Sidenote: Did you know this is actually how Heroku gets your Ruby version? We run the
bundle platform --rubycommand against your app.
So while the version specifier tells bundler what version ranges are “valid” the version in the Gemfile.lock is considered to be canonical.
An Error By Any Other Name
So if you were using the app before with the specifier
ruby "~> 2.3" and you try to run it with Ruby 1.9.3 you’ll get an error:
Your Ruby version is 1.9.3, but your Gemfile specified ~> 2.3
This is the primary intent of the bundler feature, to prevent you from accidentally using a version of Ruby that may or may not be valid with the app. However if Heroku gets the Ruby version from
bundle platform --ruby and that comes from the Gemfile and Gemfile.lock, how could you ever be running a version of Ruby on Heroku different from the version specified in your Gemfile?
One of the reasons we didn’t support Bundler 1.12 was due to a bug in that allowed incompatible Gemfile and Gemfile.lock Ruby versions. I reported the issue, and the bundler team did an amazing job patching it and releasing the fix in 1.13. What I didn’t consider after is that people might still be using older bundler versions locally.
So what is happening is that people will update the Ruby version specified in their
Gemfile without running
bundle install so their
Gemfile.lock does not get updated. Then they push to Heroku and it breaks. Or they’re using an older version of Bundler and their
Gemfile.lock is using an incompatible version of Ruby locally but isn’t raising any errors. Then they push to Heroku and it breaks.
So if you’re getting this error on Heroku run this command locally to make sure your Bundler is up to date:
$ gem install bundler Successfully installed bundler-1.13.7 1 gem installed Installing ri documentation for bundler-1.13.7... Installing RDoc documentation for bundler-1.13.7...
Even if you haven’t hit this bug yet, go ahead and make sure you’re on a recent version of Bundler right now. Once you’ve done that run:
$ bundle install
If you’ve already got a Ruby version in your
Gemfile.lock you’ll need to run
$ bundle update --ruby
This will insert the same version of Ruby you are using locally into your
If you get the exception locally
Your Ruby version is <X>, but your Gemfile specified <Y> it means you either need to update your Gemfile to point at your version of Ruby, or update your locally installed version of Ruby to match your Gemfile.

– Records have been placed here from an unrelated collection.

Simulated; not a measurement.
{"series": "Core-level shifts of the host's atoms around an interstitial guest in zinc-blende GaP", "what_changes": "the guest and the charge, and with them at times the shape or the kind of site", "about": "These values are gathered from the members' own records, and the series may have further members that aren't given here. A pair of members is compared in the methods that have both. The methods disagree on it if two put it in opposite orders, each by more than any stated margin, and it's otherwise too close to tell if one is within that margin. Signs are counted likewise. A percentage is null where the mean size is within the margin. Agreement between methods doesn't show that they're right.", "quantities": [{"quantity": "the P 2p shift of any P that is bonded to H, or else of the defect's own P, or else of the one whose bonds it changes most, or if our count of bonds finds none, of the one within 5.5 Å that has the largest initial-state shift, against its own site in the perfect crystal (or, if it's on none, the mean of the sites), in eV", "methods_and_checks": ["Each is a ΔSCF shift in VASP, with a whole core hole, on r²SCAN's structure in a cell of 216 sites, and is positive for a higher binding energy. A small v is a vacancy. This method missed its lab check: r²SCAN's shifts of hosts' atoms were a mean 56% off those measured for the same bonds at surfaces, at interfaces and in films, mostly too large at charged defects and too small at neutral ones, and its shifts of guests were 89% off. That of Si–H in silicon had the wrong sign, and no metal's line was checked. In our tests on a few gas molecules, the frozen core of this PAW file for P made P 2p shifts about 8% larger than all-electron ΔSCF's in PySCF."], "members": [{"member": "H_i(+1)", "note": "The P is on or near a site of its own, 1.4 Å from the nearest part of the defect, and has 1 H at 1.42 Å and 3 Ga at 2.37 Å.", "r²SCAN": 1.04, "HSE06": 1.08, "PBEsol": 0.91}, {"member": "H_i(-1)", "note": "The P is on or near a site of its own, 4.4 Å from the nearest part of the defect, and has 4 Ga at 2.35 to 2.68 Å.", "r²SCAN": -0.69, "HSE06": -0.7, "PBEsol": -0.64}], "agreement": {"margin": 0.1, "all methods": {"on_each_member's_sign": {"agree": 2, "disagree": 0}, "on_each_pair's_order": {"agree": 1, "disagree": 0}}, "HSE06 against r²SCAN": {"on_each_member's_sign": {"agree": 2, "disagree": 0}, "on_each_pair's_order": {"agree": 1, "disagree": 0}, "mean_difference": 0.015, "mean_absolute_difference_as_percent_of_the_mean_size": 2.9, "mean_absolute_difference_in_changes_between_members_as_percent_of_their_mean_size": 2.9}, "PBEsol against r²SCAN": {"on_each_member's_sign": {"agree": 2, "disagree": 0}, "on_each_pair's_order": {"agree": 1, "disagree": 0}, "mean_difference": -0.04, "mean_absolute_difference_as_percent_of_the_mean_size": 10.4, "mean_absolute_difference_in_changes_between_members_as_percent_of_their_mean_size": 10.4}}}, {"quantity": "the Ga 2p shift of the defect's own Ga, or else of the one whose bonds it changes most, or if our count of bonds finds none, of the one within 5.5 Å that has the largest initial-state shift, against its own site in the perfect crystal (or, if it's on none, the mean of the sites), in eV", "methods_and_checks": ["Each is a ΔSCF shift in VASP, with a whole core hole, on r²SCAN's structure in a cell of 216 sites, and is positive for a higher binding energy. A small v is a vacancy. This method missed its lab check: r²SCAN's shifts of hosts' atoms were a mean 56% off those measured for the same bonds at surfaces, at interfaces and in films, mostly too large at charged defects and too small at neutral ones, and its shifts of guests were 89% off. That of Si–H in silicon had the wrong sign, and no metal's line was checked."], "members": [{"member": "H_i(+1)", "note": "The Ga is on or near a site of its own, 1.9 Å from the nearest part of the defect, and has 1 H at 1.89 Å and 3 P at 2.30 Å.", "r²SCAN": 0.95, "HSE06": 1.0, "PBEsol": 0.86}, {"member": "H_i(-1)", "note": "The Ga is on or near a site of its own, 1.7 Å from the nearest part of the defect, and has 1 H at 1.73 Å and 4 P at 2.35 to 2.68 Å.", "r²SCAN": -0.8, "HSE06": -0.79, "PBEsol": -0.74}], "agreement": {"margin": 0.1, "all methods": {"on_each_member's_sign": {"agree": 2, "disagree": 0}, "on_each_pair's_order": {"agree": 1, "disagree": 0}}, "HSE06 against r²SCAN": {"on_each_member's_sign": {"agree": 2, "disagree": 0}, "on_each_pair's_order": {"agree": 1, "disagree": 0}, "mean_difference": 0.03, "mean_absolute_difference_as_percent_of_the_mean_size": 3.4, "mean_absolute_difference_in_changes_between_members_as_percent_of_their_mean_size": 2.3}, "PBEsol against r²SCAN": {"on_each_member's_sign": {"agree": 2, "disagree": 0}, "on_each_pair's_order": {"agree": 1, "disagree": 0}, "mean_difference": -0.015, "mean_absolute_difference_as_percent_of_the_mean_size": 8.6, "mean_absolute_difference_in_changes_between_members_as_percent_of_their_mean_size": 8.6}}}]}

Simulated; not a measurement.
{"formula": "Sr8ZnBi5", "space_group": "I-4", "property": "orbital make-up of the electronic states", "method": {"name": "r²SCAN+rVV10, with Löwdin's projections of the states", "program": "our DFT code", "known_error": "In our tests on 61 crystals, our DFT code and VASP agreed within 0.05 eV on a centre and 1 point on a share nine times in ten, but another choice of orbitals often changes a share by 10 to 60% of itself, and typically moves a centre by 0.1 eV, or by 0.3 for an early metal's d and 0.7 for a metal's p."}, "notes": ["Our DFT code projects the states on free atoms' orbitals, made orthogonal by Löwdin's method, and our own script averages over energy, so counts and shares are approximate.", "A shell's centre is the mean energy of the middle 80% of its filled states, over all its element's atoms, and its marks are the means around their 10% and 90% points. Its count includes its share of the bonds, so a formally empty shell has one too.", "In our tests against measurement (in arXiv:1505.05245 and arXiv:2007.11150), r²SCAN put the d states of Zn and Cd 1.6 to 3.2 eV too high.", "Energies are from the Fermi level, and states are counted down to −17 eV. A shell may have gaps between its marks, so its centre is a mean and needn't be a level. Weight in a distant band can pull a mark far out, and the centre too.", "Densities of states are of both spins, and are converged to about 5%, except beside narrow peaks and in dips. Those at the Fermi level are averaged over about 0.1 eV, so beside a steep edge they take in its tail.", "The rest of the states lies in shells that aren't named, such as most elements' outer s, or in no orbital, as between the atoms. Most metals' empty p shells aren't projected on, so their neighbours' counts and shares take in part of that weight.", "The empty d shell of Sr is projected on for the shares, and not for the counts.", "The d shell of Sr is wide enough to take in part of the neighbours' states, so its weight at the Fermi level can be too high.", "These states are calculated without spin–orbit coupling, which would split Bi 6p.", "The remaining notes are on the crystal's structure and ground state.", "r²SCAN+rVV10 can give a metal moments that are too large, or that the real one lacks, and can choose the wrong order."], "structure": {"cell": {"a": 10.088, "c": 10.132}, "sites": [["Sr", "8g", 0.075, 0.3307, 0.9494], ["Sr", "8g", 0.0735, 0.1834, 0.3135], ["Zn", "2a", 0, 0, 0], ["Bi", "2c", 0, 0.5, 0.25], ["Bi", "8g", 0.1348, 0.2538, 0.6302]], "relaxed_in": "r²SCAN+rVV10", "starting_structure": "a calculated one from the Alexandria database"}, "values": {"filled_shells": {"Zn 3d": {"electrons_per_atom": 10.0, "centre_eV": -7.74, "lower_mark_eV": -7.8, "upper_mark_eV": -7.7}, "Bi 6s": {"electrons_per_atom": 1.8, "centre_eV": -10.27, "lower_mark_eV": -10.5, "upper_mark_eV": -9.8}, "Bi 6p": {"electrons_per_atom": 4.9, "centre_eV": -1.68, "lower_mark_eV": -2.8, "upper_mark_eV": -0.9}}, "states_at_the_fermi_level_per_eV_per_atom": 0.14, "mean_states_per_eV_per_atom_in_ranges_from_the_fermi_level": {"−1.5 to 0 eV": 0.62, "−0.3 to 0 eV": 0.17, "0 to 0.3 eV": 0.39, "0 to 1.5 eV": 0.29}, "shares_at_the_fermi_level_percent": {"Sr 4d": 51, "Bi 6p": 14, "Bi 6s": 2, "the rest": 33}, "states_at_the_fermi_level_per_eV_per_atom_of_its_element": {"Sr 4d": 0.12, "Zn 3d": 0.0, "Bi 6s": 0.006, "Bi 6p": 0.054}}, "ground_state": {"method": "r²SCAN+rVV10", "program": "our DFT code", "energy_above_hull_meV_per_atom": 76, "magnetic_order": "ferromagnetic"}, "notes_on_the_results": {"notes": ["Within 1.5 eV of the Fermi level the density of states, per eV and atom and averaged over about 0.1 eV, is highest (1.16) at the lower end of that range. Unaveraged, it is under 0.002, as in a gap or a very light band, from about +1.14 to +1.34 eV."]}, "run_times": {"this_property": ["Our DFT code, r²SCAN+rVV10 single point with density of states, 2 runs (14 atoms, 5×5×5 k-mesh, 9×9×9 k-mesh for the density of states, spin-polarised): 4.0 to 5.4 min each on 16 vCPUs (Intel Xeon).", "Of these, the runs added for the analysis of the shells (methods run: r²SCAN+rVV10) used 86 vCPU-minutes.", "Of these, the runs added for the analysis of the Fermi level (methods run: r²SCAN+rVV10) used 64 vCPU-minutes.", "A calculation may also rest on runs that weren't added for it."]}}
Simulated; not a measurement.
{"formula": "InGa3As4", "space_group": "P-43m", "property": "Seebeck coefficient against doping and temperature", "of": {"carriers": "holes"}, "method": {"name": "Boltzmann equation at a constant relaxation time, on HSE06's bands with spin–orbit coupling, as our own script fitted them to its levels and r²SCAN's", "program": "The DFT code and BoltzTraP2 26.3.1", "known_error": "In our tests on 16 doped crystals with gaps under 1 eV in r²SCAN, it missed 66 measured coefficients by 20 μV/K in the median, and nine in ten by under 70."}, "notes": ["BoltzTraP2 interpolated the bands from 81 k-points that symmetry leaves distinct, and misses further points near the edges by about 1 meV.", "Each mass is that of one parabolic band with as many holes and the same conductivity or Seebeck coefficient.", "While one sign of carrier conducts, the coefficient depends on how the relaxation time changes with energy, and not on its length. The second set of values has scattering in proportion to the density of states, which in doped crystals missed measurements by more, nearly always falling short, and sometimes had the wrong sign.", "Doping only moves the Fermi level in the static crystal's bands, which is crude at 10²¹ per cm³. Phonon drag and polarons are left out, and whether the crystal can be so doped or so heated isn't calculated."], "caution": "Some of these results are doubtful; see the notes after them.", "structure": {"cell": {"a": 5.757}, "sites": [["In", "1a", 0, 0, 0], ["Ga", "3c", 0, 0.5, 0.5], ["As", "4e", 0.2596, 0.2596, 0.2596]], "relaxed_in": "r²SCAN+rVV10", "starting_structure": "an ordered model of a disordered alloy, made by putting other elements into a structure from the Materials Project or the Crystallography Open Database and relaxing it with the learned potential PET-OMat"}, "values": {"net_doping_per_cm3": [1e+18, 1e+19, 1e+20, 1e+21], "seebeck_coefficient_microvolt_per_K": {"300 K": [440, 249, 98, 35], "600 K": [549, 353, 178, 69], "900 K": [602, 422, 237, 100]}, "seebeck_coefficient_with_scattering_by_density_of_states_microvolt_per_K": {"300 K": [379, 191, 53, 12], "600 K": [476, 281, 111, 28], "900 K": [113, 335, 159, 45]}, "conductivity_over_relaxation_time_1e18_per_ohm_m_s": {"300 K": [0.066, 0.65, 6.0, 53], "600 K": [0.061, 0.61, 5.8, 52], "900 K": [0.059, 0.58, 5.6, 51]}, "undoped_seebeck_coefficient_microvolt_per_K": {"600 K": -545, "900 K": -348}, "undoped_seebeck_coefficient_with_scattering_by_density_of_states_microvolt_per_K": {"600 K": -728, "900 K": -475}, "undoped_conductivity_over_relaxation_time_1e18_per_ohm_m_s": {"600 K": 0.00055, "900 K": 0.018}, "undoped_carriers_of_each_sign_per_cm3": {"600 K": 1200000000000000.0, "900 K": 4.5e+16}, "fermi_level_below_the_valence_band_top_eV": {"300 K": [-0.07, 0.0, 0.11, 0.39], "600 K": [-0.19, -0.07, 0.08, 0.37], "900 K": [-0.35, -0.17, 0.03, 0.36]}, "conductivity_mass_in_electron_masses": {"300 K": [0.43, 0.43, 0.47, 0.53], "600 K": [0.46, 0.47, 0.48, 0.54], "900 K": [0.49, 0.49, 0.5, 0.55]}, "seebeck_mass_in_electron_masses": {"300 K": [0.66, 0.67, 0.76, 1.2], "600 K": [0.77, 0.78, 0.85, 1.2], "900 K": [0.88, 0.89, 0.94, 1.2]}, "highest_power_factor_over_relaxation_time_1e10_W_per_m_K2_s": {"300 K": 6.8, "600 K": 25, "900 K": 51}, "doping_at_that_power_factor_per_cm3": {"300 K": 6e+20, "600 K": 8e+20, "900 K": 1e+21}, "seebeck_coefficient_at_that_power_factor_microvolt_per_K": {"300 K": 47, "600 K": 77, "900 K": 100}, "with_a_coefficient_of_at_least_100_microvolt_per_K": {"highest_power_factor_over_relaxation_time_1e10_W_per_m_K2_s": {"300 K": 5.8, "600 K": 24}, "doping_at_that_power_factor_per_cm3": {"300 K": 9e+19, "600 K": 4e+20}, "seebeck_coefficient_at_that_power_factor_microvolt_per_K": {"300 K": 102, "600 K": 101}}, "gap_of_these_bands_eV": 0.89}, "ground_state": {"method": "r²SCAN+rVV10", "program": "dft", "energy_above_hull_meV_per_atom": 20, "magnetic_order": "none"}, "notes_on_the_results": {"notes": ["The bands are r²SCAN's, corrected by a fit to HSE06's own levels at 34 k-points. Near the edges the fit misses a point that is left out of it by about 1 meV, on average.", "The bands have a gap of 0.89 eV, against a gap of 0.53 eV in r²SCAN with spin–orbit coupling. HSE06 was made self-consistent on a thin k-mesh, which can widen a narrow gap by about 0.05 eV.", "Within 0.3 eV of their top, the valence bands have maxima at Γ (one valley, shared by 2 bands).", "The undoped crystal's own electrons and holes change the coefficient by 10 μV/K or more up to 10¹⁸ per cm³ at 900 K, and the second set's often at heavier doping and lower temperature too. Those values hang on the gap, and on giving electrons and holes the same relaxation time.", "The undoped values hang on the gap, and the coefficient above all on the assumption that electrons and holes have the same relaxation time. At 600 and 900 K they hold only for a perfect crystal, since a real one's defects can outnumber so few carriers. At 300 K the gap is too wide for the sums to give them.", "The highest power factor is sought among the dopings of 10¹⁷ to 10²¹ per cm³ that give the coefficient the carriers' own sign, and leave the Fermi level within 0.5 eV of the gap. At 900 K it is still rising at one of those limits. At 300 and 600 K its coefficient is under 100 μV/K in size, so the carriers' own conduction of heat would leave a poor thermoelectric.", "The remaining notes are on the crystal's structure and ground state.", "At its size, the gap in r²SCAN+rVV10 is typically 20 to 40% too narrow, by our tests, and can be under half the real one."]}, "run_times": {"this_property": ["r²SCAN single point, 2 runs (8 atoms): 5 s (54 k-points) and 7 s (256 k-points) on 4 vCPUs (AMD EPYC).", "r²SCAN single point with band energies, 2 runs (8 atoms, 128 k-points): 5 s (bands at 2 k-points) and 11 s (bands at 48 k-points) on 4 vCPUs (AMD EPYC).", "r²SCAN+SOC single point with band energies, 3 runs (8 atoms, 5×5×5 k-mesh): from 11 s (bands at 19 k-points) to 23 s (bands at 59 k-points) on 16 vCPUs (AMD EPYC), summing to 55 s.", "r²SCAN+SOC single point with band energies, 2 runs (8 atoms, 5×5×5 k-mesh): 16 s (bands at 8 k-points) and 20 s (bands at 4 k-points) on 4 vCPUs (AMD EPYC).", "Gaussian-process model of a hybrid's correction to the bands, 3 runs: 2 s each on 4 vCPUs (AMD EPYC), summing to 6 s.", "HSE06+SOC single point with band energies, 2 runs (8 atoms, 3×3×3 k-mesh, light settings): 1.9 min (bands at 12 k-points) and 3.5 min (bands at 18 k-points) on 16 vCPUs (AMD EPYC).", "BoltzTraP2, band interpolation and Boltzmann transport (8 atoms, 14 bands, 81 irreducible k-points): 10 s on 4 vCPUs (AMD EPYC).", "BoltzTraP2, band interpolation and search for valleys (8 atoms, 14 bands, 81 irreducible k-points): 9 s on 4 vCPUs (AMD EPYC).", "Together these used 1.8 vCPU-hours."]}}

Once you’ve got everything working, make sure you commit it to git
$ git add Gemfile.lock $ git commit -m "Fix Ruby version"
Now you’re ready to
git push heroku master and things should work.
When Things Go Wrong
When these type of unexpected problems creep up on customers we try to do as much as we can to make the process easier. After seeing a few tickets come in, the information was shared internally with our support department (they’re great by the way). Recently I added documentation to the devcenter to document this explicit problem. I’ve also added some checks in the buildpack to give users a warning that points them to the docs. This is the best case scenario where not only can we document the problem, and the fix, but also add docs directly to the buildpack so you get it when you need it.
I also wanted to blog about it to help people wrap their minds around the fact that the
Gemfile is no longer the canonical source of the exact Ruby version, but instead the
Gemfile.lock is. While the
Gemfile holds the Ruby version specifier that declares a range of ruby versions that are valid with your app, the
Gemfile.lock holds the canonical Ruby version of your app.
As Ruby developers we have one of the best (if not the best) dependency managers in bundler. I’m excited for more people to start using version specifiers if the need arises for their app and I’m excited to support this feature on Heroku.